The British Driving Society (BDS) is the governing body for carriage driving in the UK. The society divides the country into various areas and regions, with an appointed Area Commissioner who deals with local enquiries and organises events in their members.
If your horse is safe to ride and has experience of the wide world outside the paddock or arena – with particular emphasis on safe behaviour in traffic – the likely answer is yes. By introducing driving, the outgrown or underworked children’s pony can really come into its own. One that has ‘been there and worn the Pony Club t-shirt’ would be very suitable, and could really benefit from a little extra work. This can have helpful side effects, such as keeping laminitis at bay.
However, unless you are an experienced carriage driver, or ‘whip’, with very able helpers, it is unwise to attempt the big step of breaking any animal to harness work yourself. You are better advised to send the horse or pony away from its familiar environment to a professional who will have the right equipment and help available to cope with any eventuality.
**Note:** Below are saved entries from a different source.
According to r2SCAN+rVV10, Sr2BaTe3 (space group P-3m1, no. 164) has a phonon cut-off frequency ν_max of 160 cm⁻¹, a highest Γ-point LO phonon wavenumber of 160 cm⁻¹, an average phonon frequency of 92 cm⁻¹, a Debye temperature from the mean phonon frequency of 177 K, a largest frequency gap in the phonon band structure of 0 cm⁻¹ and a phonon zero-point energy EZP of 17.2 meV per atom.
At the r2SCAN level, Ca2V2O9 (space group C2/c, no. 15) shows a phonon cut-off frequency ν_max of 1603 cm⁻¹, an average phonon frequency of 378 cm⁻¹, a Debye temperature from the mean phonon frequency of 726 K, a largest frequency gap in the phonon band structure of 626 cm⁻¹, a phonon zero-point energy EZP of 70.4 meV per atom and a specific heat at constant volume at 298 K of 0.749 J g⁻¹ K⁻¹.
At the r2SCAN+U+rVV10 level, WCl3 (space group P1) shows a phonon cut-off frequency ν_max of 362 cm⁻¹, an average phonon frequency of 197 cm⁻¹, a Debye temperature from the mean phonon frequency of 378 K, a largest frequency gap in the phonon band structure of 72 cm⁻¹, a phonon zero-point energy EZP of 36.6 meV per atom and a specific heat at constant volume at 298 K of 0.314 J g⁻¹ K⁻¹.
At the r2SCAN+rVV10 level, Ba2SeS (space group R-3m, no. 166) shows a phonon cut-off frequency ν_max of 238 cm⁻¹, a highest Γ-point LO phonon wavenumber of 238 cm⁻¹, an average phonon frequency of 115 cm⁻¹, a Debye temperature from the mean phonon frequency of 221 K, a largest frequency gap in the phonon band structure of 0 cm⁻¹ and a phonon zero-point energy EZP of 21.4 meV per atom.
According to r2SCAN+rVV10, Ca3SrSe4 (space group P4/mmm, no. 123) has a phonon cut-off frequency ν_max of 264 cm⁻¹, a highest Γ-point LO phonon wavenumber of 264 cm⁻¹, an average phonon frequency of 144 cm⁻¹, a Debye temperature from the mean phonon frequency of 276 K, a largest frequency gap in the phonon band structure of 0 cm⁻¹ and a phonon zero-point energy EZP of 26.8 meV per atom.
At the r2SCAN level, HfNi2Sb (space group P6_3/mmc, no. 194) shows a phonon cut-off frequency ν_max of 245 cm⁻¹, an average phonon frequency of 149 cm⁻¹, a Debye temperature from the mean phonon frequency of 286 K, a largest frequency gap in the phonon band structure of 12 cm⁻¹, a phonon zero-point energy EZP of 27.7 meV per atom and a specific heat at constant volume at 298 K of 0.228 J g⁻¹ K⁻¹.
At the r2SCAN level, AlAg6F12 (space group R-3, no. 148) (remark: may be too low, without LO-TO splitting) shows a phonon cut-off frequency ν_max of 571 cm⁻¹.
At the r2SCAN level, CaCuSeF (space group P4/nmm) shows a phonon cut-off frequency ν_max of 431 cm⁻¹, a highest Γ-point LO phonon wavenumber of 431 cm⁻¹, an average phonon frequency of 174 cm⁻¹, a Debye temperature from the mean phonon frequency of 334 K, a largest frequency gap in the phonon band structure of 0 cm⁻¹ and a phonon zero-point energy EZP of 32.4 meV per atom.
According to r2SCAN+rVV10, C8H10BrNO (space group P-1, no. 2) has a phonon cut-off frequency ν_max of 3258 cm⁻¹, a highest Γ-point LO phonon wavenumber of 3258 cm⁻¹, an average phonon frequency of 1180 cm⁻¹, a Debye temperature from the mean phonon frequency of 2263 K, a largest frequency gap in the phonon band structure of 1202 cm⁻¹ and a phonon zero-point energy EZP of 219.4 meV per atom.
At the r2SCAN level, RuRhBaO6 (space group P312, no. 149) (remark: may be too low, without LO-TO splitting) shows a phonon cut-off frequency ν_max of 657 cm⁻¹.
At the r2SCAN+rVV10 level, As8Te9 (space group R-3m) (remark: may be too low, without LO-TO splitting) shows a phonon cut-off frequency ν_max of 226 cm⁻¹.
According to r2SCAN, lithium gallium diselenide (space group Pna2_1, no. 33) has a phonon cut-off frequency ν_max of 368 cm⁻¹, a highest Γ-point LO phonon wavenumber of 368 cm⁻¹, an average phonon frequency of 195 cm⁻¹, a Debye temperature from the mean phonon frequency of 375 K, a largest frequency gap in the phonon band structure of 47 cm⁻¹ and a phonon zero-point energy EZP of 36.3 meV per atom.
According to r2SCAN+U, Fe4CaBaO8 (space group P-31m, no. 162) has a phonon cut-off frequency ν_max of 833 cm⁻¹, a highest Γ-point LO phonon wavenumber of 824 cm⁻¹, an average phonon frequency of 333 cm⁻¹, a Debye temperature from the mean phonon frequency of 639 K, a largest frequency gap in the phonon band structure of 129 cm⁻¹ and a phonon zero-point energy EZP of 62.0 meV per atom.
According to r2SCAN, Ga4V2Hf (space group I4/mmm, no. 139) has a phonon cut-off frequency ν_max of 314 cm⁻¹, an average phonon frequency of 185 cm⁻¹, a Debye temperature from the mean phonon frequency of 355 K, a largest frequency gap in the phonon band structure of 0 cm⁻¹, a phonon zero-point energy EZP of 34.4 meV per atom and a specific heat at constant volume at 298 K of 0.290 J g⁻¹ K⁻¹. Experimentally, it has a Debye temperature of 419 K (calorimetric, low-temperature heat capacity).
At the r2SCAN level, MoNa3O3F3 (space group R3, no. 146) shows a phonon cut-off frequency ν_max of 937 cm⁻¹, a highest Γ-point LO phonon wavenumber of 937 cm⁻¹, an average phonon frequency of 308 cm⁻¹, a Debye temperature from the mean phonon frequency of 590 K, a largest frequency gap in the phonon band structure of 315 cm⁻¹ and a phonon zero-point energy EZP of 57.2 meV per atom.
According to r2SCAN, Ti3ZrN4 (space group Cmmm, no. 65) has a phonon cut-off frequency ν_max of 618 cm⁻¹, an average phonon frequency of 369 cm⁻¹, a Debye temperature from the mean phonon frequency of 708 K, a largest frequency gap in the phonon band structure of 135 cm⁻¹, a phonon zero-point energy EZP of 68.7 meV per atom and a specific heat at constant volume at 298 K of 0.520 J g⁻¹ K⁻¹.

The BDS can usually put you in touch with someone reputable. Do be truthful about the past experiences your horse has had, as there can be nothing more frustrating for the professional than when it becomes apparent that previous unsuccessful attempts have been made to put the animal in shafts.
So how long might it take? As with getting a horse accustomed to a rider, this largely depends on the animal. Some horses see the transformation it as a wonderful new experience, and are relatively quickly settled into harness. Others are more wary and can take some time to get used to breeching, crupper and of course the blinkers. Lots of ground work such as lunging and long reining then needs to be done daily before considering introducing the shafts and some sort of breaking vehicle.
However when the trainer is satisfied with the progress being made by the horse or pony, and you also are competent enough, then is the time perhaps to begin your lessons with this novice turnout.